THE TASK:
Below are some records. Return exactly the lines from the one with "258 cm^-1 | - |" to the one with "17.2 Å³/atom | - |", and nothing else.
• • • • •
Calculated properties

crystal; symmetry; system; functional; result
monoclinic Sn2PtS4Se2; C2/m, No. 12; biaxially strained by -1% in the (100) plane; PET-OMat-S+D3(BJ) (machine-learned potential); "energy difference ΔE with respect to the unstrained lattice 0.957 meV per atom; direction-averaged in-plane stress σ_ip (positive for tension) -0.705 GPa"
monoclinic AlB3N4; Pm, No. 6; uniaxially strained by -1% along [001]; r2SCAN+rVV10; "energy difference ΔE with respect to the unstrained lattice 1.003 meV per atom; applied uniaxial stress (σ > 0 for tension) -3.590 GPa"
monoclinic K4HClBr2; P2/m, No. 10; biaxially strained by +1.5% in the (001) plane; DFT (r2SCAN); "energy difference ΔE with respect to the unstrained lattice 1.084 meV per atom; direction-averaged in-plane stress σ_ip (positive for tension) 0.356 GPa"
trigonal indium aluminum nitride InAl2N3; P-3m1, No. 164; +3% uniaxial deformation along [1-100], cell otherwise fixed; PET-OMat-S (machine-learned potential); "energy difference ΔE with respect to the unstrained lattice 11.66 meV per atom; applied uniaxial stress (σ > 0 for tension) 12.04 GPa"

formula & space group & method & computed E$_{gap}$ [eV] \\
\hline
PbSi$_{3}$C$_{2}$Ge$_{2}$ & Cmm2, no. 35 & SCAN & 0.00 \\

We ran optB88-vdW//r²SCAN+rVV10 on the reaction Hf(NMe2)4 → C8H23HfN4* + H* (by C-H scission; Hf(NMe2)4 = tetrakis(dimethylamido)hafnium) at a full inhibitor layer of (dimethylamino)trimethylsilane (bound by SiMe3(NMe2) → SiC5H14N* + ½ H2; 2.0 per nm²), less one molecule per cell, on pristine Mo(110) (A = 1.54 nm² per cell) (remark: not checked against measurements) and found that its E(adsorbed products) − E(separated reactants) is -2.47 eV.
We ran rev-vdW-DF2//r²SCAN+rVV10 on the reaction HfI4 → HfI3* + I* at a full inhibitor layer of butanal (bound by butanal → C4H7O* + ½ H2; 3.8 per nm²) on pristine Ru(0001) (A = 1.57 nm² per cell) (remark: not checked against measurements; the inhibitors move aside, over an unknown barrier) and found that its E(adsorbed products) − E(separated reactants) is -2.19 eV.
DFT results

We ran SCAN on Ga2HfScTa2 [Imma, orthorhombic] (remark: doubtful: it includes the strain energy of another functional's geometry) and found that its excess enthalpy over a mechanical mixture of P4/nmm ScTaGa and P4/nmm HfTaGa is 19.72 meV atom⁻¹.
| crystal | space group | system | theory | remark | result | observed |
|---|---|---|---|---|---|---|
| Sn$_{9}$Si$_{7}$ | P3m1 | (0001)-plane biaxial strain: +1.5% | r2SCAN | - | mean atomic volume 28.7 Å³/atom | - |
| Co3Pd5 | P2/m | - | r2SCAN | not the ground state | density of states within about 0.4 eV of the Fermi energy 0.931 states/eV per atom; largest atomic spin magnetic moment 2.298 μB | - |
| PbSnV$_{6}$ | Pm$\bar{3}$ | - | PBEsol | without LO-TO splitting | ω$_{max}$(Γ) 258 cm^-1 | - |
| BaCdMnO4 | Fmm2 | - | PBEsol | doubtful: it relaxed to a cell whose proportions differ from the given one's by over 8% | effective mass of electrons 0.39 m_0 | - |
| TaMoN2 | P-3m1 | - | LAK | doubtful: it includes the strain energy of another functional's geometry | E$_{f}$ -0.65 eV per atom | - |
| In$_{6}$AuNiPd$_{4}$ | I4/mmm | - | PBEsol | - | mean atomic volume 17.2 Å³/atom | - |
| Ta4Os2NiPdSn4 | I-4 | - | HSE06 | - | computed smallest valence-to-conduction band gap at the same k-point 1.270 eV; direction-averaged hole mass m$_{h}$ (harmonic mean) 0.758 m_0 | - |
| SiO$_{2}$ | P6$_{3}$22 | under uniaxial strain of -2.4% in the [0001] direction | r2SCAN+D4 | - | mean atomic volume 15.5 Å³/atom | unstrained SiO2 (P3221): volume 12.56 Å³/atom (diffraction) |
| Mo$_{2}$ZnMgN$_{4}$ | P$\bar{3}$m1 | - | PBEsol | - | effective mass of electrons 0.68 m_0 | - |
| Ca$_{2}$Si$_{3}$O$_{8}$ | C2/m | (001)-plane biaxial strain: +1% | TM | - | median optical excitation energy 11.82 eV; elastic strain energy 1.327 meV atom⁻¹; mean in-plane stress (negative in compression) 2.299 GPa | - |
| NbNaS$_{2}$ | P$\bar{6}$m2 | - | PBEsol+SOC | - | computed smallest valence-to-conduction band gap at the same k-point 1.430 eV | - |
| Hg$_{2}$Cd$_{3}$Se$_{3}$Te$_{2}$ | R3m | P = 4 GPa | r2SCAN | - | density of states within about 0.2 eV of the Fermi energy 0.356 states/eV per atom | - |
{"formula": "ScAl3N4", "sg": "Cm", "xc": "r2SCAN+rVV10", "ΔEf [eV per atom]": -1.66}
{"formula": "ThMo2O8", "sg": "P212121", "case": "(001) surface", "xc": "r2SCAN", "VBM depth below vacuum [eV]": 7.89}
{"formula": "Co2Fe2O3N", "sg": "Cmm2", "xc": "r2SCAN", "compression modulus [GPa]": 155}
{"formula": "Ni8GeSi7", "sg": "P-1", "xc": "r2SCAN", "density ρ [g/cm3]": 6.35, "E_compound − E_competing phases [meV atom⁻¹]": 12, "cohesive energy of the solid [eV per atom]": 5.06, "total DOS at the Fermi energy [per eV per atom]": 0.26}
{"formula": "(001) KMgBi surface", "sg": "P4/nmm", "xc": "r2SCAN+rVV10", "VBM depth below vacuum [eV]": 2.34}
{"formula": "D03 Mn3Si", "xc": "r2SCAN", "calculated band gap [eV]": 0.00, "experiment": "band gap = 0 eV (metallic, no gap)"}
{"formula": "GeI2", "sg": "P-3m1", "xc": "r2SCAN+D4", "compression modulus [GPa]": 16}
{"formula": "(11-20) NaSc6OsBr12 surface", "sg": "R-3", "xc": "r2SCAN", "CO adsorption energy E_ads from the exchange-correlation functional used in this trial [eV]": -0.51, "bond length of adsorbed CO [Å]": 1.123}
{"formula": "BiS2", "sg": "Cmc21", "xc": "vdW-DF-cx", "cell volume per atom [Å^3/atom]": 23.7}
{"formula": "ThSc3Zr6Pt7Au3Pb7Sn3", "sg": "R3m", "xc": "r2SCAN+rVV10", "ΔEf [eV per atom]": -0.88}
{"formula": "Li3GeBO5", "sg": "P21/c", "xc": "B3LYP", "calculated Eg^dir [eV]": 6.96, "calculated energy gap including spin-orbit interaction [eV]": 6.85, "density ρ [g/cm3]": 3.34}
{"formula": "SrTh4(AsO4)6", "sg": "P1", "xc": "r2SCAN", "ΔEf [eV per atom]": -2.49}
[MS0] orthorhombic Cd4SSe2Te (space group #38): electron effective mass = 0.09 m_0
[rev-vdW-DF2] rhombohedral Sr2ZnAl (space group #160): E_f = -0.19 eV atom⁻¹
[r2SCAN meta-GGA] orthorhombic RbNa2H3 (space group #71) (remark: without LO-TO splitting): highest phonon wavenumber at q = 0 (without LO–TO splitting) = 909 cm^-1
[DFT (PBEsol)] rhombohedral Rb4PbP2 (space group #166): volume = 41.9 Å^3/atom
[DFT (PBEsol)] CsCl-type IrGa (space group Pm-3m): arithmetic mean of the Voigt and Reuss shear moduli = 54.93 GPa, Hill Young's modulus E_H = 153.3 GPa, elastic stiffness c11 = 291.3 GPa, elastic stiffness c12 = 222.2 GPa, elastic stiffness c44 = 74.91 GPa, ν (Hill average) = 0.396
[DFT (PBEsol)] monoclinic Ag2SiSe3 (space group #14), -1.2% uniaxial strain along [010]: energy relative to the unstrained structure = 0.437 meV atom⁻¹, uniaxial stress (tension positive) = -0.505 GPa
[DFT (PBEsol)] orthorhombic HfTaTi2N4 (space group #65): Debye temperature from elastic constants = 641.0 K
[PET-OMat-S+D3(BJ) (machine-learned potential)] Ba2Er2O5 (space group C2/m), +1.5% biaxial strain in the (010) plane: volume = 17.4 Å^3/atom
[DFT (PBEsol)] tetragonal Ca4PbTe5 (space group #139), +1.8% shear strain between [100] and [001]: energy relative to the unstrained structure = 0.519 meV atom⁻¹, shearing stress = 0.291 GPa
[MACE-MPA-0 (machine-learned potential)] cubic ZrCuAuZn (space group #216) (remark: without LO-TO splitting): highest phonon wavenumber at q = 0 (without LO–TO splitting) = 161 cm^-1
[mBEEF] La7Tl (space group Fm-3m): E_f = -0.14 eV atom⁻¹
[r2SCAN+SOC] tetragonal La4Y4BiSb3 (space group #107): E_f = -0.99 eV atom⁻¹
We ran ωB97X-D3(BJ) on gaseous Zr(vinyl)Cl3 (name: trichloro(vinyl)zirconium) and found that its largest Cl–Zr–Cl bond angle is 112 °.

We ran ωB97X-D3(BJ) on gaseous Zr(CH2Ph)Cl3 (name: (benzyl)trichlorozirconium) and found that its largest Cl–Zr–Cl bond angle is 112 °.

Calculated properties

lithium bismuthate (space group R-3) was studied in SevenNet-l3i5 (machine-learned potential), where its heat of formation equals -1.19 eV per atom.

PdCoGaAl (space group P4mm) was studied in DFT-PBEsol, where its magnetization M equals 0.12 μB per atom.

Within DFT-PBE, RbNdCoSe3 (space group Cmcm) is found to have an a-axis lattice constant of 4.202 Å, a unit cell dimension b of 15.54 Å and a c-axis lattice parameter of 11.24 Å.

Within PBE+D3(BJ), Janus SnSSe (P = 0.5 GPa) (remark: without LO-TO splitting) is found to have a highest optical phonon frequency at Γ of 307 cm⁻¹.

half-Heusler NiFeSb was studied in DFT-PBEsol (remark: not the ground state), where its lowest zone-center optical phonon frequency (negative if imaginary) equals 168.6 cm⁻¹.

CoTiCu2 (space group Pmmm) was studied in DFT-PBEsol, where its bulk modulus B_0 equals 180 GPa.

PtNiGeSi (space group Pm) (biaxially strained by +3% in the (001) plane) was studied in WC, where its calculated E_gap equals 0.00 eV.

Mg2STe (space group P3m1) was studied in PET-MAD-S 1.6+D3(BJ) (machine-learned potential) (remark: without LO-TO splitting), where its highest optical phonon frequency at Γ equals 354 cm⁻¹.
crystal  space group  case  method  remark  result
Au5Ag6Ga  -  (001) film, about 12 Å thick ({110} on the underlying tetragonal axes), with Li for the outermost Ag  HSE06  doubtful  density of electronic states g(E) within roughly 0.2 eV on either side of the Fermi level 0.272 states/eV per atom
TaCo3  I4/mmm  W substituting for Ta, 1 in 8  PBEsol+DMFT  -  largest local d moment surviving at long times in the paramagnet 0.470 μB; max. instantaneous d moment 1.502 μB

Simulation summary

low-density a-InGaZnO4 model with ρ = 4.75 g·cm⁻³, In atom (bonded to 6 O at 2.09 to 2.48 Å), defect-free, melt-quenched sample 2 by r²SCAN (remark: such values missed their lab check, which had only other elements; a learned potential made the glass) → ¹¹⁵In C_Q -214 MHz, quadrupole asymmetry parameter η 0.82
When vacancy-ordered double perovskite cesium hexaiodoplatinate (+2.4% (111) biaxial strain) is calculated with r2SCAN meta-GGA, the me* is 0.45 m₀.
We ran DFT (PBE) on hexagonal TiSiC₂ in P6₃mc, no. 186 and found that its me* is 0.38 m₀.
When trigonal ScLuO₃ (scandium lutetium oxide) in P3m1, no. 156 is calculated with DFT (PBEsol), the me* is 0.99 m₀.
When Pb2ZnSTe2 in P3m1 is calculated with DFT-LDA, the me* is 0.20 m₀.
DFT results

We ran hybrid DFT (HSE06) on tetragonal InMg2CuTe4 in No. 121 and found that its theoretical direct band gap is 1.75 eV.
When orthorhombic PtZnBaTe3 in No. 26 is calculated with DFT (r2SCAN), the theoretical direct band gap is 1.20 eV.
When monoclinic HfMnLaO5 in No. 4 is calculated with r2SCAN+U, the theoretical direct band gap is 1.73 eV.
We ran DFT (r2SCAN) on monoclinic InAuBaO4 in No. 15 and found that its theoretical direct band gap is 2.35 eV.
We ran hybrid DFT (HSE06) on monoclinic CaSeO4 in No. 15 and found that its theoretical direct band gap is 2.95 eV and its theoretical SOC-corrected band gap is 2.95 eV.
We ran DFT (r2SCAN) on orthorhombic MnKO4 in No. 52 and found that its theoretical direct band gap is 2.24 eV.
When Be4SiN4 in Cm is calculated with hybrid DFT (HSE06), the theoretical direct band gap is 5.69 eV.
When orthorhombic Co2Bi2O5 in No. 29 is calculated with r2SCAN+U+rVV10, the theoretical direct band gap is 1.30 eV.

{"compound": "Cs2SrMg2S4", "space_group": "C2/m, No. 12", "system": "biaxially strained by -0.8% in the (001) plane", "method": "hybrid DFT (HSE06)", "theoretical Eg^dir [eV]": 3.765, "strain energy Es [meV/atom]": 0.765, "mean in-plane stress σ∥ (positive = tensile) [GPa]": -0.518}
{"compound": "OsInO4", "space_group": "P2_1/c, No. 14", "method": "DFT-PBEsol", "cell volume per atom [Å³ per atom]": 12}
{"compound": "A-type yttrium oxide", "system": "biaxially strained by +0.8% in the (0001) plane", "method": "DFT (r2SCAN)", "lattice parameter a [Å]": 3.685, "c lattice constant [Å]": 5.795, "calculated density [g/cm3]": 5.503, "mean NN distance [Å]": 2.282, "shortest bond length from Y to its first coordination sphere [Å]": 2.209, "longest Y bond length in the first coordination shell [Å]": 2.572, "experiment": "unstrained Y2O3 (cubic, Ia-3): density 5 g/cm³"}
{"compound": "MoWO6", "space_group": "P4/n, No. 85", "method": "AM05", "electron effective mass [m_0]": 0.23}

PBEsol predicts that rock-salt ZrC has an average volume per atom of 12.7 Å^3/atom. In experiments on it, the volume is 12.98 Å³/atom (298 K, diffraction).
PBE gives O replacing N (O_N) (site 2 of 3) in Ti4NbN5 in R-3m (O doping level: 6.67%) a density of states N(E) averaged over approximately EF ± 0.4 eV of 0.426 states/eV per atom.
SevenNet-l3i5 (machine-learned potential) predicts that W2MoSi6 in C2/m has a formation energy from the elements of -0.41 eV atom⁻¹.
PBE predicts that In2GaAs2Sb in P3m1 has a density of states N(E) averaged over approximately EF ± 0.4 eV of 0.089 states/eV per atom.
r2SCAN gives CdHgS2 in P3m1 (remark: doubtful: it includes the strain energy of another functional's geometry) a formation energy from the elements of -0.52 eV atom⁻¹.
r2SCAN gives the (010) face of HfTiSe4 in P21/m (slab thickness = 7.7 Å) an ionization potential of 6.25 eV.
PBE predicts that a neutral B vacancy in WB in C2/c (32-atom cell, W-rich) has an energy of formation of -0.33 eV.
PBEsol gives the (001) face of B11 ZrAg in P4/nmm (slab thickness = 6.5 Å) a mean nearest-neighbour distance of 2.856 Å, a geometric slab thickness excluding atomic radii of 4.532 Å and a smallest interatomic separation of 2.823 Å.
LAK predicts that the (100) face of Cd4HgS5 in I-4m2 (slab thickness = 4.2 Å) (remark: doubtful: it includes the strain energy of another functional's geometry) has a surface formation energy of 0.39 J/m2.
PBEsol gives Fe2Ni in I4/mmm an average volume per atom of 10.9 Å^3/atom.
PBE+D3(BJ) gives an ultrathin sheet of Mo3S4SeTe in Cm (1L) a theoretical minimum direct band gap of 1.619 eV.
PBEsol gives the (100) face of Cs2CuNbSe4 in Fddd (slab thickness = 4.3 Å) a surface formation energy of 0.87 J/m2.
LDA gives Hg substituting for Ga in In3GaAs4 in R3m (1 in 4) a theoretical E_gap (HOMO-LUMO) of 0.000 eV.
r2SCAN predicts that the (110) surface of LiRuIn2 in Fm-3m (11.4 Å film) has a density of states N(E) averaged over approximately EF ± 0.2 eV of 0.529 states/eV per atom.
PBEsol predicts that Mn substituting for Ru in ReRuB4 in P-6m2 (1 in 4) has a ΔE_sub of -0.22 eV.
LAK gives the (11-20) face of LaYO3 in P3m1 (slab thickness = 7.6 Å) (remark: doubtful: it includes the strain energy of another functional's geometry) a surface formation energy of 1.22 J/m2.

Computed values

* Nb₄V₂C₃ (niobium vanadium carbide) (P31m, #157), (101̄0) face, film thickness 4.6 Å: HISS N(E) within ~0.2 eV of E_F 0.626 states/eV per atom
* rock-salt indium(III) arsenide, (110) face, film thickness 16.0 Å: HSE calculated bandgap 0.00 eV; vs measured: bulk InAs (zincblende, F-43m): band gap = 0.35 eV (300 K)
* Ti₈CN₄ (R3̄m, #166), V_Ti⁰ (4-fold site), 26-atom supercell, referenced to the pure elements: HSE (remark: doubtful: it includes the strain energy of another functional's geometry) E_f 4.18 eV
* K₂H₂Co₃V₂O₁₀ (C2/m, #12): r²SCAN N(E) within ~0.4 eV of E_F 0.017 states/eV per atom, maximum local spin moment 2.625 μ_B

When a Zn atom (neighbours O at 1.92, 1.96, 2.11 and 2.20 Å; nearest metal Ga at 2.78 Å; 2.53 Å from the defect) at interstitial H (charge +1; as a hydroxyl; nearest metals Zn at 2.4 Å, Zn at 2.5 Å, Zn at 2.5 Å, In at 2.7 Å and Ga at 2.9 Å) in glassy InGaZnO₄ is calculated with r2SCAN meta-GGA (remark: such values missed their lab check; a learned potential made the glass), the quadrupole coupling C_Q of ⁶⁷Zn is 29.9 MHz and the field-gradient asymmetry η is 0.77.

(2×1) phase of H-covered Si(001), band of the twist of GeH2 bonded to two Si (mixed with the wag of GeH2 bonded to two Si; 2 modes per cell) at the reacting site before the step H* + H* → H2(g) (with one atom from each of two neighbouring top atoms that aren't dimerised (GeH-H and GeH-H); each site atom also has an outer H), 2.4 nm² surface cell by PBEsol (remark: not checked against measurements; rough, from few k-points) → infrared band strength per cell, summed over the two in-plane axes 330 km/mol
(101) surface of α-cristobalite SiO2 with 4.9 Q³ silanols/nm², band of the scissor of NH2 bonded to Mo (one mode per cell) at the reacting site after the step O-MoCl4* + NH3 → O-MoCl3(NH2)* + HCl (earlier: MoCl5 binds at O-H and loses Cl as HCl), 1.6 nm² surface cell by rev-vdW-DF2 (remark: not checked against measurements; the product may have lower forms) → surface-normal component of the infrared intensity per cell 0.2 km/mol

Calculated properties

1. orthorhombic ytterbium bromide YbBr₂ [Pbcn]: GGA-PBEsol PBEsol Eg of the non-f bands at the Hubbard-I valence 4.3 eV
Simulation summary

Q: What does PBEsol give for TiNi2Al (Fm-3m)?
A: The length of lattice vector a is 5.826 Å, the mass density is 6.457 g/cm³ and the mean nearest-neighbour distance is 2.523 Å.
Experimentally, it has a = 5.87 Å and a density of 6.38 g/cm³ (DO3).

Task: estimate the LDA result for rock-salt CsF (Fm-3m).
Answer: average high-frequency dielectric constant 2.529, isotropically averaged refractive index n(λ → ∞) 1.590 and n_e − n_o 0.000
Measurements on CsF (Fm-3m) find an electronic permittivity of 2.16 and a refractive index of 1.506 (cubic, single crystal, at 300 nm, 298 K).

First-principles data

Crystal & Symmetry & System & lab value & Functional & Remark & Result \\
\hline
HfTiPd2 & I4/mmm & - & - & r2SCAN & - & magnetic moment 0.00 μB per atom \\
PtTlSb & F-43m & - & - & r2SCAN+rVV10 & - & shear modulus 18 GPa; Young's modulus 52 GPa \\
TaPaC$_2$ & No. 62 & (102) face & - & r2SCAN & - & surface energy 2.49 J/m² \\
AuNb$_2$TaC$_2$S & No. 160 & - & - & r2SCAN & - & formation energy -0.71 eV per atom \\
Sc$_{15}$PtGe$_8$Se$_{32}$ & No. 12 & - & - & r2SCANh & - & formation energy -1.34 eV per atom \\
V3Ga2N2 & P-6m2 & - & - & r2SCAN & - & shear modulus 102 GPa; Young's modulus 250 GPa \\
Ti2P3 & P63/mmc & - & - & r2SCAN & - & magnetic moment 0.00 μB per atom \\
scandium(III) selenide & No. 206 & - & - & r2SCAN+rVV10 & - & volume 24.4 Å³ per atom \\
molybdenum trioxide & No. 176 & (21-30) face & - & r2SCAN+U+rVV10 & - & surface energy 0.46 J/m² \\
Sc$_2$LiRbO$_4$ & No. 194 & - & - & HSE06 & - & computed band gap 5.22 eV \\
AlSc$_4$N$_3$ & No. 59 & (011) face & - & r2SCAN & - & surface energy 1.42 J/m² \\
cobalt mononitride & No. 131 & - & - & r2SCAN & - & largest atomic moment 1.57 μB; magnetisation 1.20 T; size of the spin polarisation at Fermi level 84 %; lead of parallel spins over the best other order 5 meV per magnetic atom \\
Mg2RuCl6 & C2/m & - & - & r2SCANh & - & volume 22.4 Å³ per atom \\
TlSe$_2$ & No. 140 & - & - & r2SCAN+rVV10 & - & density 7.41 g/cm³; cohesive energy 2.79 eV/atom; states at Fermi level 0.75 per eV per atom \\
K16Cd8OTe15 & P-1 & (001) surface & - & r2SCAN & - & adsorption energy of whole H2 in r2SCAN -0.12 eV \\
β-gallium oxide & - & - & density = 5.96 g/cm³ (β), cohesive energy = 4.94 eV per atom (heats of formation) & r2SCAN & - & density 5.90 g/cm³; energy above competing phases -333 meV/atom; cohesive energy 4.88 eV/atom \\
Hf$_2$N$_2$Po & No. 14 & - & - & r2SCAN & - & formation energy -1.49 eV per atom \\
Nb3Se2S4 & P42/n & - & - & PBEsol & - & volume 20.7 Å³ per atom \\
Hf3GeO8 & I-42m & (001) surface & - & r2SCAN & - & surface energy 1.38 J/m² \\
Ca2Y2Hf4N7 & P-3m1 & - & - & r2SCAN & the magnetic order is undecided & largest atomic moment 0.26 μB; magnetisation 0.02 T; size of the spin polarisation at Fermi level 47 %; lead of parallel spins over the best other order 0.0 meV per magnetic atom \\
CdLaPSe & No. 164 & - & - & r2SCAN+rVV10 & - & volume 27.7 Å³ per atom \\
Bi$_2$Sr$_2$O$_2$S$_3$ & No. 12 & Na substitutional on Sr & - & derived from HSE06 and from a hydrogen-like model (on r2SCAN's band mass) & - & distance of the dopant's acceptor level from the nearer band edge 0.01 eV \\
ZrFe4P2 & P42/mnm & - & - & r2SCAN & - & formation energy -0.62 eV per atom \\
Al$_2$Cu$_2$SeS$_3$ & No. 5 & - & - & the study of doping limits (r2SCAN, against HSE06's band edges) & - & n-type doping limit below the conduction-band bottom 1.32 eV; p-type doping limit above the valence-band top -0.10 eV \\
• • • • •
TASK ANSWER:
| PbSnV$_{6}$ | Pm$\bar{3}$ | - | PBEsol | without LO-TO splitting | ω$_{max}$(Γ) 258 cm^-1 | - |
| BaCdMnO4 | Fmm2 | - | PBEsol | doubtful: it relaxed to a cell whose proportions differ from the given one's by over 8% | effective mass of electrons 0.39 m_0 | - |
| TaMoN2 | P-3m1 | - | LAK | doubtful: it includes the strain energy of another functional's geometry | E$_{f}$ -0.65 eV per atom | - |
| In$_{6}$AuNiPd$_{4}$ | I4/mmm | - | PBEsol | - | mean atomic volume 17.2 Å³/atom | - |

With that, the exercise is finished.